AS: We see this not as a shift from banks to non-banks but from ‘classic banking products’ to ‘non-traditional products’. For example, a huge set of customers have already moved from debit cards to wallets for their online and offline transactions, thereby underlining the shift. We see a similar shift underway from credit cards to short-term digital credit products. We also expect the same to be a faster a change as the incumbent base is relatively much smaller.
NK: Banks would always be the custodians of consumers’ money, including new entrants such as payment banks, and hence, would play the primary role in providing payment services. Today, it is mostly through cash, cards and digitally. Tomorrow, it could be through Whatsapp, Google Pay and other means. So, while the margin of service may reduce over time due to other layers that enhance customer convenience, banks will still have a role.
Swain: It’s far more nuanced than that. A few things will take years, if not decades to evolve. I don’t see banks becoming completely irrelevant anytime in near future. However, legacy banks that don’t respond to the growing digital needs of customers stand the risk of phasing out in terms of impact on their revenue and profit pools.
PV: For those banks who have not responded to the latest fintech revolution, there will be a definite impact on their payments-related revenues. In fact, I foresee a major impact on the FIAT currency’s dominance itself in the remittance market.
AK: Banks are always likely to be the backbone for the economy. With a strong infrastructure in place, it’s possible for different players to use banks to their benefit as we are seeing with Unified Payments Interface and with Aadhaar Payment Bridge System. These are also government regulated and rely on banks to a certain extent. So banks need not fear that they will lose out on customers because of payment innovation. But innovation in payments could see them lose opportunities that they were best placed to capture.

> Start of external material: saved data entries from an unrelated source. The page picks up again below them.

Output of a DFT surrogate for materials that may not exist (not first-principles results).

## P21/c MoO2(010) on Fm-3m K2Te(110)
ML-r2SCAN+rVV10 with HSE06 band edges results
remark: this method failed a lab check
electron barrier: 1.5 eV

## KPd2O4 (Pmmn), neutral O vacancy, O-rich
ML-r2SCAN results
formation energy: 1.4 eV

## Pd₂Si deposited on F-terminated diamond(110)
ML-r2SCAN results
interface energy: -3.6 J/m²

## (010) CrMg₂BaO₆ surface (Cmcm), from the bulk band edges
ML-HSE06 results
ionization energy: 7.1 eV

## Ca₂SiS₄ (Fddd)
ML-r2SCAN results
electronic permittivity by r2SCAN: 4.4

## Fm3̄m CaF₂(111)/Cmc2₁ Mg₂PN₃(100)
ML-r2SCAN+rVV10 with HSE06 band edges results
valence offset (film less substrate): -5.3 eV

## AgBa₃TaO₆ (P1̄), at 300 K
ML-r2SCAN results
isotopically pure lattice thermal conductivity: 1.5 W/(m K)

## LuTa on amorphous ZrO2
ML-r2SCAN results
remark: a learned potential made the glass; this method failed a lab check
effective work function: 3.6 eV

## a-Si₀.₁₃As₀.₂₈Se₀.₅₉
ML-r2SCAN+rVV10 results
remark: a learned potential made the glass
Young's modulus: 14 GPa

## Rb₂Ca₂US₆ (C2/m)
ML-r2SCAN+rVV10 results
formation energy: -1.8 eV/atom

## a-As₀.₃Sb₀.₂₃S₀.₄₇
an ML model of a learned potential results
density: 3.9 g/cm³

## BaCu₂SnSe₃S (P1)
ML-r2SCAN+rVV10 results
hole mass: 0.9 m_e

## interface between crystalline TaPd and HfO₂, with 4.5 interfacial O atoms per nm²
ML-r2SCAN results
remark: a learned potential made the glass; this method failed a lab check
effective work function: 4.3 eV

## HfPt₃ deposited on Ga₂AsP(001)
ML-r2SCAN results
interface energy: 1.1 J/m²

## CdZrN₂ (P4̄n2)
ML-QSGW results
predicted band gap: 3.1 eV

## Fe2O(AsO4) (P21/c)
ML-r2SCAN+U results
predicted band gap: 1.1 eV

## P6₃/mmc BaAgP(101̄0)/P2/c GdTaO₄(111̄)
ML-r2SCAN+rVV10 with HSE06 band edges results
remark: 4f levels left out
valence offset (film less substrate): 4.6 eV

## Ti₄Nb₃Rh (Im3̄m)
ML-r2SCAN results
shear modulus: 29 GPa

## TmLuOs (Pnma), (001) surface
ML-r2SCAN results
work function: 3.0 eV

## Zn₂Si₉Bi₂P₃Cl₁₁ (P1̄)
ML-r2SCAN and HSE06 results
static dielectric constant: 6.4

## LiEuP3O9 (P-1), (1-10) surface
ML-r2SCAN results
ionization energy: 3.2 eV

## Sb2BiTe (Pbcm), (010) surface
ML-r2SCAN results
work function: 4.3 eV

## BaMn(SeO₄)₂ (R3̄)
ML-r2SCAN results
hole mass: 8 m_e

## Re2P on Si(110), with segregated Ga
ML-r2SCAN results
interface energy: 1.1 J/m²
Estimates, from a fitted model

Columns: ML-estimated band gap energy [electron-volts]; ML-estimated volume per atom [Å³]
Rb<sub>1.54</sub>Cu<sub>0.81</sub>Ti<sub>7.19</sub>O<sub>16</sub>: 2.3, 12.47
Sn<sub>0.37</sub>Al<sub>0.63</sub>O<sub>2</sub>: 5.0, 10.04
TbKGeTe<sub>4</sub>: 1.1, 34.4
Sb<sub>2</sub>TeOI<sub>2</sub>: 1.3, 31.1
RuSi0.4Ge0.6: 0.20, 13.61
SbCa2BrO4: 3.9, 16.41
InBi<sub>25</sub>O<sub>39</sub>: 3.0, 16.45
BAs<sub>2</sub>S<sub>4</sub>: 2.5, 22.7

Estimates, from a fitted model

Columns: ML-estimated band-gap energy [eV]; ML-estimated dielectric constant ε_∞; ML-estimated thermal conductivity [W/(m K)]; ML-estimated Debye temperature Θ_D [K]; ML-estimated H_V [GPa]
Mn0.02Co0.98Pb2WO6 = 2.17 6.1 1.74 280 4.92
Ba2Nd0.99Gd0.01RuO6 = 1.35 5.4 2.11 370 7.8
copper silver bismuth selenide Cu0.138Ag0.012Bi2Se3 = 0.63 18 0.66 161 1.07
K3As0.2P0.8 (P63/mmc) = 1.03 5.7 1.06 214 0.75
AlAs0.01P0.99 = 2.44 7.4 50 537 7.2
O9P4 = 7.58 2.6 5.5 410 5.3
Al4GeSe7 = 2.90 5.9 1.26 248 3.12
InSb0.62P0.38 = 0.38 13 5.5 230 3.30
Na2.07YAg0.928Cl1.5F4.5 = 4.94 2.3 0.96 286 1.31
GaY2Se0.6Te3.4 = 0.79 8 1.05 197 2.22
BaGaBO4 = 5.17 2.9 2.90 360 6.0
AlBi(SO3)3 = 4.13 3.4 1.70 319 3.92
ZnSe0.88S0.12 = 2.66 5.9 6.0 278 1.54
Ga3Bi14Sb3O30 = 2.95 5.6 1.04 259 3.94
europium barium bismuth sulfide Eu2.6Ba0.4Bi4S9 = 1.07 10 0.79 212 1.48
Ga0.97In0.03Se = 2.06 7.4 10.8 209 1.61
Zr2H6Se = 2.09 7.4 6.6 459 3.83
CuCr(MoO4)2 = 1.10 8 2.68 455 7.1
copper tungsten selenide Cu3WSe4 = 2.03 6.7 4.10 213 2.52
MgCr2Si2S8 = 1.75 6.6 1.51 384 4.43
Tl4CuI5.75Br0.25 = 2.27 6.0 0.297 102 0.50
strontium iron ruthenium oxide Sr2FeRuO6 = 1.13 6.8 3.88 433 9.5
Tl3Fe4SiS6O27 = 2.50 3.4 2.77 371 4.92
barium niobium vanadium oxide Ba3NbV2O9 = 0.90 5.7 2.22 464 10.9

Task: estimate the ML-r²SCAN result for the (110) surface of Hf2Pt2InSb [I-42d].
Answer: surface energy γ 1.9 J/m2

Task: estimate the ML-r2SCAN+rVV10 result for the B₂Na₂O₅Zn (001) surface [C2/c].
Answer: valence band maximum below the vacuum level 5.2 eV

Task: estimate the ML model of a dielectric-dependent hybrid + SOC result for β-Al0.5In0.25Ga1.25O3/β-Al1.5Ga0.5O3 on β-Al0.25Ga1.75O3(−201) (remark: this method failed a lab check).
Answer: conduction band discontinuity ΔE_c (positive if higher in β-Al₁.₅Ga₀.₅O₃) 1.0 eV

Q: What does ML-r²SCAN give for As₂CaCr₂Sb₉Tm₁₅ [I4/mmm]?
A: The average linear thermal expansivity at T = 300 K is 12 ×10⁻⁶ K⁻¹.

Q: What does ML-r2SCAN+rVV10 give for Br₁₀Co₂Mn₂Tl [P-1]?
A: The electron effective mass is 7 m₀.

Q: What does ML-r²SCAN give for GdAsO [Imm2]?
A: The bulk modulus is 88 GPa.

Task: estimate the ML-HSE06 + SOC result for the W/Cd₀.₀₆₂₅Mg₀.₉₃₇₅S₀.₇₅Se₀.₂₅ heterojunction, coherently strained to (001)-oriented Si₀.₁₂₅Ge₀.₈₇₅ (remark: this method failed a lab check).
Answer: conduction band discontinuity ΔE_c (positive if higher in Cd₀.₀₆₂₅Mg₀.₉₃₇₅S₀.₇₅Se₀.₂₅) 0.2 eV

Task: estimate the ML-r2SCAN+rVV10 with HSE06 band edges result for a Br-site vacancy in AcBr₃ [P6₃/m] (remark: further charges may be stable).
Answer: (0/−) CTL above the VBM 4.7 eV

Task: estimate the ML-r2SCAN+U+rVV10 result for Cl₃CrFLu₂ [Cmmm].
Answer: electron effective mass 1.4 m₀

Q: What does ML-r2SCAN and r2SCAN+rVV10 give for Sr2MgAs2 [Cmc21]?
A: The electronic dielectric constant is 7.4.

Q: What does ML-r2SCAN with HSE06 band edges give for a film of Zr₂Ni on InGaAs₂(110) (remark: this method failed a lab check)?
A: The electron barrier height is -0.1 eV.

Q: What does ML-HSEsol give for Ag₈Ga₇Mg₁₆O₃₂Sb [I-42m]?
A: The ΔE_f is -2.0 eV per atom.

Task: estimate the ML-r2SCAN+rVV10 with HSE06 band edges result for N replacing Te in MgTe [F-43m] (remark: further charges may be stable).
Answer: (0/−) CTL above the VBM 0.5 eV

Task: estimate the ML-r2SCAN+rVV10 result for RbLaSe₂(0001) (R-3m) deposited on Pb₃O₄(110) (Pbam) (remark: this method failed a lab check).
Answer: separation work 0.5 J/m2

Q: What does ML-r²SCAN give for GaMg₈Sn₂ [C2/m]?
A: The ω_p is 5.1 eV.

Task: estimate the ML-r2SCAN+rVV10 with HSE06 band edges result for I4/mmm In(101) on P2/c GdTaO4(010) (remark: this method failed a lab check; 4f levels left out).
Answer: electron barrier height 0.8 eV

RG: The collaboration of fintech firms with banks in the payments space is an indicator of the symbiotic relationship between the two categories. Neither fintech firms nor banking institutions can distance themselves from each other if they want to function in the market. While fintech firms require the infrastructural support of legacy banking systems, banks need to adapt to the emerging fintech model in order to reach a wider pool of digitally-savvy customers with tech-enabled financial services.